You set in motion unprecedented international reflection, consultation and negotiations. All Member States joined in. We asked countless people what they want the world to be like in 2030. You listened to civil society organizations, academia, the private sector and many others, establishing a new standard for the inclusion of stakeholders in UN policy-shaping.
You spoke to each other and carried on a constructive dialogue. You have overcome differences in the interest of common good and after three years of negotiations, you reached an agreement in early August on a bold vision for transforming our world.
I commend the President of the General Assembly, as well as the co-chairs of the Open Working Group and the co-facilitators of the post-2015 negotiations, for their extraordinary leadership.
Today, we are ready to hand over this agenda to world leaders for endorsement at the Summit later this month. Agenda 2030 aims high. It puts people at the centre of development. It aims to foster human well-being, prosperity, peace and justice on a healthy planet. It pursues respect for the human rights of all people and gender equality. It speaks to all people in all countries and calls for action from everyone everywhere. It aims to inspire and create genuine partnerships among all countries and actors.

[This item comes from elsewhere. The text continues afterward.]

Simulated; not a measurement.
{"formula": "Cu2AuAlS4", "space_group": "I-42m", "property": "orbital make-up of the electronic states", "method": {"name": "r²SCAN, with Löwdin's projections of the states", "program": "our DFT code", "known_error": "In our tests on 61 crystals, our DFT code and VASP agreed within 0.05 eV on a centre and 1 point on a share nine times in ten, but another choice of orbitals often changes a share by 10 to 60% of itself, and typically moves a centre by 0.1 eV, or by 0.3 for an early metal's d and 0.7 for a metal's p."}, "notes": ["Our DFT code projects the states on free atoms' orbitals, made orthogonal by Löwdin's method, and our own script averages over energy, so counts and shares are approximate.", "The values leave out spin–orbit coupling."], "caution": "The crystal's structure or ground state is in some doubt; see the notes after the results.", "values": {"filled_shells": null, "shares_at_the_fermi_level_percent": null}, "structure": {"cell": {"a": 5.392, "c": 10.474}, "sites": [["Cu", "4d", 0, 0.5, 0.25], ["Au", "2a", 0, 0, 0], ["Al", "2b", 0, 0, 0.5], ["S", "8i", 0.2349, 0.2349, 0.3682]], "relaxed_in": "r²SCAN", "starting_structure": "a calculated one from the Alexandria database"}, "ground_state": {"method": "r²SCAN", "program": "our DFT code", "energy_above_hull_meV_per_atom": 99, "magnetic_order": "ferromagnetic", "kind_of_order_is_decided_in_this_method": false}, "notes_on_the_results": {"notes": ["A run for this analysis departs from the ground state's: a moment differs by 0.27 μB. So one of the two isn't converged, or they are in different states. For that reason its figures, which follow, don't count as the crystal's values. Filled states per atom, of the shells that this analysis covers, with their centre, and in brackets their mean energies around the 10% and the 90% mark: Cu 3d, 9.6 electrons at −2.32 eV (−4.17 to −0.90); Au 5d, 9.5 electrons at −3.77 eV (−5.48 to −1.24); Al 3p, 1.6 electrons at −7.26 eV (−13.65 to −1.53); S 3p, 4.8 electrons at −3.75 eV (−5.88 to −0.69). Energies are from the Fermi level, and states are counted down to −12 eV, or −17 for Al 3p and S 3p. A shell may have gaps between its marks, and a little weight in a distant band can pull either one far out.", "A run for this analysis departs from the ground state's: a moment differs by 0.27 μB. So one of the two isn't converged, or they are in different states. For that reason its figures, which follow, don't count as the crystal's values. States at the Fermi level, per eV and per atom of each element: Cu 3d 0.821, Au 5d 0.800, Al 3p 0.062 and S 3p 0.868. So the states there are 26% Cu 3d, 13% Au 5d, 1% Al 3p, 56% S 3p and 4% in other orbitals. All the states, of both spins, per eV and atom: 0.780 at the Fermi level. Below it they average 0.582 over 0.3 eV and 0.897 over 1.5 eV, and above it 0.678 and 0.165. Within 1.5 eV of the Fermi level, and averaged over about 0.1 eV, that density is highest (1.28) at −1.25 eV, and stays above half of that from −2.68 to −0.38 eV, which reaches beyond those 1.5 eV. It is lowest (0.000) at the upper end of that range.", "The remaining notes are on the crystal's structure and ground state.", "The magnetic order is undecided, since the lowest states are too close to rank with confidence. DFT often gives a metal weak moments that the real one lacks, so this one's may not be real.", "The moments vanish in a run with spin–orbit coupling, so the magnetic order that is given may exist only without it."]}, "run_times": {"this_property": ["Our DFT code, r²SCAN single point with density of states, 4 runs (8 atoms, 14×14×14 k-mesh for the density of states, spin-polarised): from 33 s (8×8×8 k-mesh) to 95 s (11×11×11 k-mesh) on 16 vCPUs, summing to 4.2 min."]}}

This agenda marks a paradigm shift. It completes the unfinished business of the MDGs [Millennium Development Goals], lifts the level of ambition and tackles emerging issues and challenges. It recognizes the close interdependence of the economic, social and environmental dimensions of sustainable development. It breaks new ground in the way it links peace and security to sustainable development, highlighting the centrality of the rule of law, accountable institutions and access to justice. It presents solutions to deal with root causes of the complex problems in our world today, from migration and conflict to exclusion, violence against women and humanitarian crises, and it prioritizes the vulnerable and marginalized, vowing to leave no one behind.
The 2030 Agenda for Sustainable Development is an agreement of which you can be proud. Implementation will require all stakeholders to continue to champion this cause. Reliable data and indicators will be essential for measuring progress and making sure our efforts reach everyone.

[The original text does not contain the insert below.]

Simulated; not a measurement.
{"series": "Adsorption of ammonia and the methylamines on fluorinated α-Al₂O₃(0001), with 15.3 bridging F per nm²", "what_changes": "the number of methyl groups", "about": "These values are gathered from the members' own records, and the series may have further members that aren't given here. A pair of members is compared in the methods that have both. The methods disagree on it if two put it in opposite orders, each by more than any stated margin, and it's otherwise too close to tell if one is within that margin. Signs are counted likewise. A percentage is null where the mean size is within the margin. Agreement between methods doesn't show that they're right.", "quantities": [{"quantity": "adsorption energy, in eV", "methods_and_checks": ["Plane-wave PAW DFT, with one adsorbate in a periodic slab's cell. A learned potential proposed the poses, r²SCAN+rVV10 relaxed the best, and the other functionals took its lowest structure, which they relaxed again on metals and left as it was elsewhere, so another form may be lower in them. Each value is for the lowest structure found in which the adsorbate stays whole, counted from the clean slab and the free adsorbate, and is negative for binding. A member that reacted in every start has no such value, and is missing. Reactions weren't searched for and no barrier was calculated, so a member with no remark on a lower product may be only metastable too. Members can also differ in their cell, as each one's coverage shows, and unlike surfaces in their slab's thickness and in how fully they're ended."], "members": [{"member": "NH3", "note": "0.7 per nm²; no bond to the surface; its class is unchecked against measurements", "r²SCAN+rVV10": -0.19, "rev-vdW-DF2": -0.15, "RPBE-D3": -0.13, "HSE06-D3": -0.18, "ωB97M-V": -0.2}, {"member": "MeNH2", "note": "0.7 per nm²; no bond to the surface; its class is unchecked against measurements", "r²SCAN+rVV10": -0.28, "rev-vdW-DF2": -0.23, "RPBE-D3": -0.21, "HSE06-D3": -0.28, "ωB97M-V": -0.3}, {"member": "HNMe2", "note": "0.7 per nm²; no bond to the surface; its class is unchecked against measurements", "r²SCAN+rVV10": -0.27, "rev-vdW-DF2": -0.23, "RPBE-D3": -0.28, "HSE06-D3": -0.3, "ωB97M-V": -0.28}, {"member": "NMe3", "note": "0.7 per nm²; no bond to the surface; its class is unchecked against measurements", "r²SCAN+rVV10": -0.45, "rev-vdW-DF2": -0.37, "RPBE-D3": -0.37, "HSE06-D3": -0.45, "ωB97M-V": -0.49}], "agreement": {"margin": 0.05, "all methods": {"on_each_member's_sign": {"agree": 4, "disagree": 0}, "on_each_pair's_order": {"agree": 5, "disagree": 0, "too_close_to_tell": 1}}, "rev-vdW-DF2 against r²SCAN+rVV10": {"on_each_member's_sign": {"agree": 4, "disagree": 0}, "on_each_pair's_order": {"agree": 5, "disagree": 0, "too_close_to_tell": 1}, "mean_difference": 0.0525, "mean_absolute_difference_as_percent_of_the_mean_size": 17.6, "mean_absolute_difference_in_changes_between_members_as_percent_of_their_mean_size": 16.5}, "RPBE-D3 against r²SCAN+rVV10": {"on_each_member's_sign": {"agree": 4, "disagree": 0}, "on_each_pair's_order": {"agree": 5, "disagree": 0, "too_close_to_tell": 1}, "mean_difference": 0.05, "mean_absolute_difference_as_percent_of_the_mean_size": 18.5, "mean_absolute_difference_in_changes_between_members_as_percent_of_their_mean_size": 35.4}, "HSE06-D3 against r²SCAN+rVV10": {"on_each_member's_sign": {"agree": 4, "disagree": 0}, "on_each_pair's_order": {"agree": 5, "disagree": 0, "too_close_to_tell": 1}, "mean_difference": -0.005, "mean_absolute_difference_as_percent_of_the_mean_size": 3.4, "mean_absolute_difference_in_changes_between_members_as_percent_of_their_mean_size": 15.2}, "ωB97M-V against r²SCAN+rVV10": {"on_each_member's_sign": {"agree": 4, "disagree": 0}, "on_each_pair's_order": {"agree": 5, "disagree": 0, "too_close_to_tell": 1}, "mean_difference": -0.02, "mean_absolute_difference_as_percent_of_the_mean_size": 6.7, "mean_absolute_difference_in_changes_between_members_as_percent_of_their_mean_size": 12.7}}}]}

Ladies and gentlemen, 2015 is a watershed year for putting the world on a sustainable pathway. The Financing for Development Agreement reached in Addis Ababa in July and efforts to forge a new path forward on climate change in Paris in December are critical elements for the success of our endeavours. Together, they are foundational steps to begin implementing the 2030 Agenda.

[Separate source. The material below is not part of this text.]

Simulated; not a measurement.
{"formula": "K3BAs2", "space_group": "C2/c", "property": "surface energy and band edges", "of": {"face": "(1 1 0)", "termination": "KAs, with K at 0.68 Å beneath it as cut"}, "method": {"name": "r²SCAN+rVV10 on a slab, with HSE06 for the band edges that are marked so", "program": "dft", "known_error": "In our tests on ten faces, ionisation energies were on average 0.4 eV off in HSE06 and 0.8 in r²SCAN, and up to 1.1 and 1.7 too low (MgO), and seven faces' affinities 0.3 and 0.4 eV off on average, and up to 0.9 and 1.2; the surface energy is untested."}, "notes": ["The band edges are the crystal's own, and leave out the face's states in the gap.", "The slab is bare and stoichiometric. A learned potential (PET-OMat) chose its cut and starting positions, from which r²SCAN+rVV10 relaxed it, with its middle held. A reconstruction may have been missed.", "The remaining notes are on the crystal's structure and ground state.", "The gap in r²SCAN+rVV10 is typically 20 to 30% too narrow, by our tests."], "structure": {"cell": {"a": 9.483, "b": 8.987, "c": 9.194, "beta": 111.88}, "sites": [["K", "4e", 0, 0.1475, 0.25], ["K", "8f", 0.2025, 0.4467, 0.982], ["B", "4e", 0, 0.7838, 0.25], ["As", "8f", 0.1324, 0.2214, 0.6424]], "relaxed_in": "r²SCAN+rVV10", "starting_structure": "a calculated one from the Materials Project", "slab": {"atoms": 36, "thickness_A": 18.9, "surface_cell": {"a": 6.53, "b": 9.19, "gamma": 105.7}}}, "values": {"surface_energy_J_per_m2": 0.33, "ionisation_energy_eV": 3.17, "electron_affinity_eV": 1.36, "ionisation_energy_hse06_eV": 3.33, "electron_affinity_hse06_eV": 1.22, "gap_at_face_eV": 1.69, "filled_surface_states_above_valence_top_eV": 0.12, "tensile_surface_stress_averaged_over_directions_N_per_m": 0.1, "outer_atoms_move_out_from_slab_middle_A": {"K": 0.07, "As": -0.21}}, "ground_state": {"method": "r²SCAN+rVV10", "program": "dft", "energy_above_hull_meV_per_atom": 0, "magnetic_order": "none"}, "notes_on_the_results": {"notes": ["The cut breaks 13.8 K–As (3.46 to 3.58 Å) and 3.5 K–B (3.08 Å) bonds per nm², besides 5.2 K–K (3.63 to 4.09 Å) contacts, for the two new faces together.", "Another cut of this face gives 0.42 J/m²."]}, "run_times": {"this_property": ["The learned potential PET-OMat, first guess at the structure, which DFT may not use (12 atoms): 8 s on 4 vCPUs (AMD EPYC).", "The learned potential PET-OMat, screening and relaxations of candidate slabs, 3 runs (at most 128 atoms): from 38 s (1 face) to 7.4 min (16 faces) on 16 vCPUs (AMD EPYC), summing to 8.9 min.", "r²SCAN+rVV10 relaxation in a fixed cell, 8 runs (cell with vacuum): from 13 s (24 atoms, 6 k-points, 4 steps) to 29 s (36 atoms, 6 k-points, 5 steps) on 16 vCPUs (AMD EPYC), summing to 2.9 min.", "r²SCAN+rVV10 single point, 8 runs (cell with vacuum): from 9 s (24 atoms, 16 k-points) to 31 s (36 atoms, 16 k-points) on 16 vCPUs (AMD EPYC), summing to 2.4 min.", "r²SCAN+rVV10 single point, 7 runs: from 12 s (12 atoms, 48 k-points) to 56 s (24 atoms, 4 k-points, cell with vacuum) on 4 vCPUs, summing to 4.1 min.", "r²SCAN+rVV10 single point with band energies, 4 runs (36 atoms, cell with vacuum): from 44 s (16 k-points, bands at 20 k-points) to 55 s (12 k-points, bands at 17 k-points) on 16 vCPUs (AMD EPYC), summing to 3.2 min.", "r²SCAN+rVV10 single point with band energies, 2 runs (12 atoms, bands at 1 k-point): 28 s (30 k-points) and 30 s (45 k-points) on 4 vCPUs (Intel Xeon).", "HSE06 single point with band energies (12 atoms, 45 k-points, bands at 3 k-points): 23 s on 16 vCPUs (AMD EPYC).", "HSE06 single point, 4 runs (24 atoms, 4 k-points, cell with vacuum): 25 to 33 s each on 16 vCPUs (AMD EPYC), summing to 2.0 min.", "Together these used 5.6 vCPU-hours.", "These runs were for 4 cuts of its faces together."]}}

They will be followed next year by further crucial steps, including the World Humanitarian Summit in Istanbul in May, the Habitat III Conference in Quito in October and the Special Session of the UN General Assembly on the World Drug Problem. I urge you to continue showing the same strong commitment, flexibility and vision you have demonstrated in adopting the new development agenda.
At this month’s Summit, we expect Heads of State and Government to not only endorse the new Agenda, but to affirm their strong political commitment to its timely implementation. I am delighted that more than 150 world leaders, as well as His Holiness Pope Francis will join us to start this new era for sustainable development. We must all now act with utmost ambition — and mobilize maximum political will.
Seventy years ago, the United Nations was born from the experiences and convictions of great men and women who had seen the horrors of war. With today’s resolution, the United Nations has brought the international community to the cusp of decisions that can help realize the founders’ dream of a world of peace and dignity for all.
I thank you for having taken the world so far on our collective journey towards a better world for all the world’s peoples. Let us all now work with determination to reach that destination. Thank you, Mr. President.